Windpower is just another form of solar energy. The sun heats some parts of the earth more than others every day, creating areas of low and high pressure—and that’s what makes the wind blow, and those majestic turbines turn.
Solar power and windpower are the two cheapest ways to make electricity on planet earth. The cost of solar power has fallen ninety percent in the last fifteen years, and the cost of windpower is down seventy percent.
We now have ever-cheaper batteries to store power from the sun and wind for use when night falls and wind drops. The price of batteries for things like EVs dropped twenty percent in 2024
In the places where we’ve taken full advantage of these technologies, the use of fossil fuels has begun to plummet. California used 25 percent less natural gas in 2024 than in 2023 because so much solar power came online; at night, batteries were often the biggest source of supply.
In the U.S., states with the most renewable energy generally have the lowest electricity prices. Around the world it’s usually cheaper to build new solar farms than it is to run existing coal-fired power plants.
Pretty much every country on earth can supply its energy needs with sun, wind, and hydropower, using less than two percent of its land. The developing world is now building sun and windpower faster than the developed nations.

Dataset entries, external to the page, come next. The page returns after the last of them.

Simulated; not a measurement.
{"formula": "BaMg2Si2", "space_group": "I4/mmm", "property": "surface energy and work function", "of": {"face": "(1 0 1)", "termination": "half a plane of Ba, with Mg at 1.07 Å beneath it as cut"}, "method": {"name": "r²SCAN on a slab", "program": "dft", "known_error": "In our r²SCAN tests, work functions were 0.2 eV too low on average and up to 0.7 (37 faces of 16 crystals), and five elements' mean surface energies within 21% of measurement; compounds' are untested."}, "notes": ["The surface stress is rough: in our test on one face of a metal, it went from 0.8 to 1.9 N/m with the mesh and the thickness.", "The cut leaves half of one plane on each side, and a face that ends in a whole plane can have very different values.", "The cut breaks 14.4 Ba–Mg (3.61 Å), 14.4 Ba–Si (3.51 Å), 7.2 Mg–Mg (3.29 Å) and 7.2 Mg–Si (2.78 Å) bonds per nm², for the two new faces together.", "The slab is bare and stoichiometric. A learned potential (PET-OMat) chose its cut and starting positions, from which r²SCAN relaxed it. A reconstruction may have been missed, and no other thickness was tried."], "caution": "The crystal's structure or ground state is in some doubt; see the notes after the results.", "values": {"surface_energy_J_per_m2": 0.87, "work_function_eV": 1.93, "tensile_surface_stress_averaged_over_directions_N_per_m": 0.6, "outer_atoms_move_out_from_slab_middle_A": {"Ba": -0.19}}, "structure": {"cell": {"a": 4.652, "c": 11.024}, "sites": [["Ba", "2a", 0, 0, 0], ["Mg", "4d", 0, 0.5, 0.25], ["Si", "4e", 0, 0, 0.3878]], "relaxed_in": "r²SCAN", "starting_structure": "a measured one from the Crystallography Open Database", "slab": {"atoms": 40, "thickness_A": 17.1, "surface_cell": {"a": 6.42, "b": 9.19, "gamma": 109.4}}}, "ground_state": {"method": "r²SCAN", "program": "dft", "energy_above_hull_meV_per_atom": 0, "magnetic_order": "none"}, "notes_on_the_results": {"notes": ["Another cut of this face gives 0.98 J/m², as the mean of its two sides.", "The remaining notes are on the crystal's structure and ground state.", "Learned potentials relaxed some other structures of this formula and put them higher, and DFT didn't calculate them, so one may still be lower."]}, "run_times": {"this_property": ["The learned potential PET-OMat, first guess at the structure, which DFT may not use (5 atoms): 10 s on 4 vCPUs (AMD EPYC).", "The learned potential PET-OMat, screening and relaxations of candidate slabs, 3 runs (at most 112 atoms): from 27 s (1 face) to 1.9 min (12 faces) on 16 vCPUs (AMD EPYC), summing to 2.8 min.", "r²SCAN relaxation in a fixed cell, 4 runs (cell with vacuum): from 29 s (20 atoms, 64 k-points, 4 steps) to 44 s (40 atoms, 24 k-points, 5 steps) on 16 vCPUs (AMD EPYC), summing to 2.3 min.", "r²SCAN single point, 6 runs: from 14 s (10 atoms, 864 k-points) to 56 s (20 atoms, 144 k-points, cell with vacuum) on 16 vCPUs (AMD EPYC), summing to 3.5 min.", "r²SCAN single point, 2 runs (5 atoms): 43 s (2,304 k-points) and 45 s (1,656 k-points) on 4 vCPUs (AMD EPYC).", "Together these used 2.4 vCPU-hours.", "These runs were for 4 cuts of its faces together."]}}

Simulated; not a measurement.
{"formula": "La8MgZn2", "space_group": "C2/m", "property": "electric field gradients and quadrupole couplings", "method": {"name": "r²SCAN", "program": "dft", "known_error": "In our tests on 74 crystals, 83 quadrupole couplings of various elements lay typically 10% from the measured ones, and within 25% four times in five, though small ones can be far off."}, "notes": ["The gradients are for atoms at rest. Vzz is the tensor's principal value of largest size. A coupling is the size of eQVzz/h, for the isotope's tabulated quadrupole moment Q (Stone, IAEA, INDC(NDS)-0833, 2021). A site's number counts its element's sites in the structure's order."], "caution": "Some of these results are doubtful; see the notes after them.", "structure": {"cell": {"a": 16.814, "b": 5.542, "c": 8.887, "beta": 120.65}, "sites": [["La", "4i", 0.1024, 0, 0.46], ["La", "4i", 0.1853, 0, 0.9622], ["La", "4i", 0.3518, 0, 0.7829], ["La", "4i", 0.4274, 0, 0.2718], ["Mg", "2a", 0, 0, 0], ["Zn", "4i", 0.2702, 0, 0.373]], "relaxed_in": "r²SCAN", "starting_structure": "a calculated one from the Alexandria database"}, "values": {"sites": {"La1": {"Vzz_1e21_V_per_m2": -5.67, "asymmetry": 0.7, "Vzz_axis": "towards a neighbouring Zn", "isotope": "139La", "quadrupole_coupling_size_MHz": 28.3, "highest_NQR_line_MHz": 5.74}, "La2": {"Vzz_1e21_V_per_m2": 14.9, "asymmetry": 0.65, "Vzz_axis": "along b", "isotope": "139La", "quadrupole_coupling_size_MHz": 74.1, "highest_NQR_line_MHz": 15.2}, "La3": {"Vzz_1e21_V_per_m2": 4.62, "asymmetry": 0.26, "Vzz_axis": "at 69° to its shortest bond (to Zn)", "isotope": "139La", "quadrupole_coupling_size_MHz": 23.0, "highest_NQR_line_MHz": 4.9}, "La4": {"Vzz_1e21_V_per_m2": -12.2, "asymmetry": 0.05, "Vzz_axis": "at 13° to its shortest bond (to Zn)", "isotope": "139La", "quadrupole_coupling_size_MHz": 60.6, "highest_NQR_line_MHz": 13.0}, "Mg": {"Vzz_1e21_V_per_m2": 0.52, "asymmetry": 0.39, "isotope": "25Mg", "quadrupole_coupling_size_MHz": 2.51, "highest_NQR_line_MHz": 0.733}, "Zn": {"Vzz_1e21_V_per_m2": -0.86, "asymmetry": 0.64, "isotope": "67Zn", "quadrupole_coupling_size_MHz": 2.54, "highest_NQR_line_MHz": 0.713}}}, "ground_state": {"method": "r²SCAN", "program": "dft", "energy_above_hull_meV_per_atom": 31, "magnetic_order": "none"}, "notes_on_the_results": {"notes": ["At Mg and Zn, a coarser mesh of k-points may change the gradient by up to a quarter, or by 0.04 × 10²¹ V/m² where it is small."]}, "run_times": {"this_property": ["r²SCAN single point with electric field gradients, 2 runs (11 atoms): 15 s (270 k-points) and 29 s (560 k-points) on 16 vCPUs (AMD EPYC)."]}}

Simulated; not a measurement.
{"formula": "BaTeS2", "space_group": "Imm2", "property": "electric field gradients and quadrupole couplings", "method": {"name": "r²SCAN+rVV10", "program": "dft", "known_error": "In our tests on 74 crystals, 83 quadrupole couplings of various elements lay typically 10% from the measured ones, and within 25% four times in five, though small ones can be far off."}, "notes": ["The gradients are for atoms at rest. Vzz is the tensor's principal value of largest size. A coupling is the size of eQVzz/h, for the isotope's tabulated quadrupole moment Q (Stone, IAEA, INDC(NDS)-0833, 2021).", "Spin–orbit coupling is left out, which can move the gradients at and beside Te. In our tests it moved some heavy elements' by next to nothing, and Bi's in Bi₂Se₃ by over half.", "The remaining notes are on the crystal's structure and ground state.", "Without spin–orbit coupling, a narrow gap in r²SCAN+rVV10 of a compound of Sb, Te, Hg or Tl can be too wide as well as too narrow."], "caution": "The crystal's structure or ground state is in some doubt; see the notes after the results.", "structure": {"cell": {"a": 5.018, "b": 8.851, "c": 5.477}, "sites": [["Ba", "2a", 0, 0, 0], ["Te", "2b", 0, 0.5, 0.0164], ["S", "4d", 0, 0.3016, 0.3168]], "relaxed_in": "r²SCAN+rVV10", "starting_structure": "a calculated one from the Alexandria database"}, "values": {"sites": {"Ba": {"Vzz_1e21_V_per_m2": 10.9, "asymmetry": 0.49, "isotope": "137Ba", "quadrupole_coupling_size_MHz": 62.4, "highest_NQR_line_MHz": 32.4}, "Te": {"Vzz_1e21_V_per_m2": -91.3, "asymmetry": 0.39}, "S": {"Vzz_1e21_V_per_m2": 23.8, "asymmetry": 0.13, "Vzz_axis": "towards a neighbouring Te", "isotope": "33S", "quadrupole_coupling_size_MHz": 40.0, "highest_NQR_line_MHz": 20.0}}}, "ground_state": {"method": "r²SCAN+rVV10", "program": "dft", "energy_above_hull_meV_per_atom": 62, "magnetic_order": "none"}, "notes_on_the_results": {"notes": ["Among the atoms of S, Vzz lies along 2 different directions.", "By Löwdin's projections, S's p orbital along the axis of Vzz holds 1.15 electrons, and the two across it 1.74 each on average. These counts move charge from anions to cations, so they compare only between sites with like neighbours, and to about 0.03 electron. In our tests such counts followed large changes of a gradient, but not always those of about 10%.", "The remaining notes are on the crystal's structure and ground state.", "The crystal's relaxation moved far from the starting structure.", "The crystal's relaxation began in space group Cm with 4 atoms in the primitive cell, and ended within 0.03 Å of the higher symmetry of space group Imm2."]}, "run_times": {"this_property": ["r²SCAN+rVV10 single point with electric field gradients (4 atoms, 300 k-points): 16 s on 4 vCPUs (AMD EPYC).", "r²SCAN+rVV10 single point (4 atoms, 300 k-points): 21 s on 4 vCPUs (AMD EPYC).", "Together these used 2.5 vCPU-minutes."]}}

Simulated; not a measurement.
{"formula": "MnFeCo2", "space_group": "P4/mmm", "property": "surface energy and work function", "of": {"face": "(1 0 0)", "terminations": ["MnFe, with 2 Co at 1.42 Å beneath it as cut", "2 Co, with MnFe at 1.42 Å beneath it as cut"]}, "method": {"name": "r²SCAN on a slab", "program": "dft", "known_error": "In our r²SCAN tests on four faces of Fe and Ni, work functions were 0.25 to 1.0 eV too low, and Fe's mean surface energy matched measurement; other magnets' are untested."}, "notes": ["The slab was started in the crystal's magnetic order, and no other was tried at the face.", "The surface stress is rough: in our test on one face of a metal, it went from 0.8 to 1.9 N/m with the mesh and the thickness.", "The moments are sizes, for each element's outermost atoms, however deep those lie. Each is within a sphere whose radius is about 0.4 of its atom's shortest bond, so a change in that bond at the face changes the value by that alone.", "The slab's two sides differ, so its energy and stress are their means, and any pair of numbers is in the order of the terminations.", "The slab is bare and stoichiometric. A learned potential (PET-OMat) chose its cut and starting positions, from which r²SCAN relaxed it, with its middle held. A reconstruction may have been missed, and no other thickness was tried.", "The remaining notes are on the crystal's structure and ground state.", "r²SCAN puts the magnetic metals Cr, Fe and Co too low in energy beside many of their compounds, so one that has been made can seem unstable, most of all where that element is among its competing phases.", "r²SCAN can give a metal moments that are too large, or that the real one lacks, and can choose the wrong order."], "values": {"mean_surface_energy_J_per_m2": 2.53, "work_function_eV": [3.68, 3.94], "mean_tensile_surface_stress_averaged_over_directions_N_per_m": 1.4, "outer_atoms_move_out_from_slab_middle_A": [{"Mn": 0.09, "Fe": -0.06}, {"Co": 0.02}], "moment_within_spheres_of_topmost_atoms_μB": [{"Mn": 3.91, "Fe": 3.23, "Co": 1.83}, {"Mn": 3.46, "Fe": 2.93, "Co": 2.09}], "their_moment_within_spheres_in_the_crystal_μB": [{"Mn": 3.25, "Fe": 2.96, "Co": 1.74}, {"Mn": 3.25, "Fe": 2.96, "Co": 1.74}]}, "structure": {"cell": {"a": 2.845, "c": 5.706}, "sites": [["Mn", "1a", 0, 0, 0], ["Fe", "1b", 0, 0, 0.5], ["Co", "2h", 0.5, 0.5, 0.2588]], "relaxed_in": "r²SCAN", "starting_structure": "a guess, made by putting other elements into another crystal's structure, and relaxing or resizing it with learned potentials", "slab": {"atoms": 16, "thickness_A": 11.4, "surface_cell": {"a": 2.84, "b": 5.71, "gamma": 90.0}}}, "ground_state": {"method": "r²SCAN", "program": "dft", "energy_above_hull_meV_per_atom": 19, "magnetic_order": "ferromagnetic"}, "notes_on_the_results": {"notes": ["The cut breaks 24.6 Fe–Co (2.44 Å), 24.6 Mn–Co (2.50 Å), 12.3 Co–Co (2.84 Å), 6.2 Fe–Fe (2.84 Å) and 6.2 Mn–Mn (2.84 Å) bonds per nm², for the two new faces together."]}, "run_times": {"this_property": ["The learned potential PET-OMat, first guess at the structure, which DFT may not use (4 atoms): 8 s on 4 vCPUs (AMD EPYC).", "The learned potential PET-OMat, screening and relaxations of candidate slabs, 3 runs (at most 96 atoms): from 22 s (1 face) to 96 s (14 faces) on 16 vCPUs (AMD EPYC), summing to 2.8 min.", "r²SCAN relaxation in a fixed cell, 4 runs (spin-polarised, cell with vacuum): from 24 s (12 atoms, 169 k-points, 4 steps) to 1.8 min (20 atoms, 78 k-points, 5 steps) on 16 vCPUs (AMD EPYC), summing to 4.8 min.", "r²SCAN single point, 5 runs (spin-polarised): from 28 s (12 atoms, 361 k-points, cell with vacuum) to 2.0 min (40 atoms, 95 k-points, cell with vacuum) on 16 vCPUs (AMD EPYC), summing to 5.4 min.", "r²SCAN single point, 3 runs (4 atoms, spin-polarised): from 30 s (4,332 k-points) to 51 s (4,446 k-points) on 4 vCPUs (AMD EPYC), summing to 2.1 min.", "Together these used 3.6 vCPU-hours.", "These runs were for 4 cuts of its faces together."]}}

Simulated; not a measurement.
{"formula": "Na2VCl5", "space_group": "C2/m", "property": "orbital make-up of the electronic states", "method": {"name": "r²SCAN+U+rVV10 (U = 1 eV on V), with Löwdin's projections of the states", "program": "our DFT code", "known_error": "In our tests on eleven compounds of Cr to Ni, VASP's U, which acts on other orbitals than our DFT code's, gave the d states 1 to 9 points more of the valence edge, in one made the lowest empty state another band's, and moved the d states' centre up by up to 0.4 eV and the anion's p down by up to 0.6 in the five where those were compared, while another choice of orbitals often changes a share by 10 to 60% of itself."}, "notes": ["Our DFT code projects the states on free atoms' orbitals, made orthogonal by Löwdin's method, and our own script averages over energy, so counts and shares are approximate.", "A shell's centre is the mean energy of the middle 80% of its filled states, over all its element's atoms, and its marks are the means around their 10% and 90% points. Its count includes its share of the bonds, so a formally empty shell has one too.", "Energies are from the valence-band top, and states are counted down to −17 eV. A shell may have gaps between its marks, so its centre is a mean and needn't be a level. Weight in a distant band can pull a mark far out, and the centre too.", "The U lowers the filled states of the shell that it acts on and raises the empty ones, so these figures depend on its size.", "The shares of the highest filled and the lowest empty state are means over any states that are degenerate with them. Those within 0.3 eV can differ, since a flatter band nearby can outweigh that state.", "The rest of the states lies in shells that aren't named, such as most elements' outer s, or in no orbital, as between the atoms. Most metals' empty p shells aren't projected on, so their neighbours' counts and shares take in part of that weight.", "The remaining notes are on the crystal's structure and ground state.", "In our tests on five chlorides and bromides, the gap in r²SCAN with a U was up to 1.5 eV too narrow.", "r²SCAN+U+rVV10 can choose the wrong magnetic order, or give one to a crystal that really has none."], "caution": "The crystal's structure or ground state is in some doubt; see the notes after the results.", "structure": {"cell": {"a": 11.976, "b": 5.156, "c": 8.062, "beta": 127.39}, "sites": [["Na", "4i", 0.2029, 0, 0.7562], ["V", "2a", 0, 0, 0], ["Cl", "2b", 0, 0.5, 0], ["Cl", "4i", 0.0587, 0, 0.3348], ["Cl", "4i", 0.2415, 0, 0.1501]], "relaxed_in": "r²SCAN+U+rVV10 (U = 1 eV on V)", "starting_structure": "a calculated one from the Alexandria database"}, "values": {"filled_shells": {"V 3d": {"electrons_per_atom": 3.3, "centre_eV": -1.85, "lower_mark_eV": -4.4, "upper_mark_eV": 0.0}, "Cl 3p": {"electrons_per_atom": 5.6, "centre_eV": -2.11, "lower_mark_eV": -3.5, "upper_mark_eV": -0.9}}, "shares_within_0.3_eV_of_the_valence_band_top_percent": {"V 3d": 61, "Cl 3p": 38, "the rest": 1}, "shares_within_0.3_eV_of_the_conduction_band_bottom_percent": {"V 3d": 84, "Cl 3p": 14, "the rest": 2}, "shares_of_the_highest_filled_state_percent": {"V 3d": 57, "Cl 3p": 42, "the rest": 1}, "shares_of_the_lowest_empty_state_percent": {"V 3d": 84, "Cl 3p": 13, "the rest": 3}}, "ground_state": {"method": "r²SCAN+U+rVV10", "program": "our DFT code", "energy_above_hull_meV_per_atom": 62, "magnetic_order": "antiferromagnetic"}, "notes_on_the_results": {"notes": ["The remaining notes are on the crystal's structure and ground state.", "The electrons with a U may settle in several states, and this is the lowest that a search found in this cell."]}, "run_times": {"this_property": ["Our DFT code, r²SCAN+U+rVV10 single point with density of states (16 atoms, 48 k-points, 567-point k-mesh for the density of states, spin-polarised): 90 s on 16 vCPUs (Intel Xeon)."]}}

If we convert to renewable energy, we’ll need far less mining than we do now. That’s mostly because, if you mine something like lithium, you can put it in a battery where it works for 25 years (and then you can recycle it). If you mine coal, you burn it and have to mine some more tomorrow.
Since sun and wind produce electricity, it’s good that we have new appliances ready to make use of it. EVs, heat pumps, and induction cooktops use far less energy and are far cheaper to operate than the internal combustion engines, furnaces, and gas stoves they replace. (An e-bike, on average, uses a penny’s worth of power every 5 miles)
In the U.S., needless regulations make putting solar on your home three times more expensive than in Europe or Australia. In Germany last year 1.5 million apartment dwellers put up “balcony solar,” which isn’t available in the U.S. because of permitting requirements. Local governments can easily change this.
The biggest problem with power from the sun is that’s it too cheap—as the Exxon CEO explained last year, his company won’t invest in renewables because they don’t produce “above average returns” for investors. That’s because you can’t hoard this power, or hold it in “reserves.” It’s energy for people, not billionaires and oligarchs.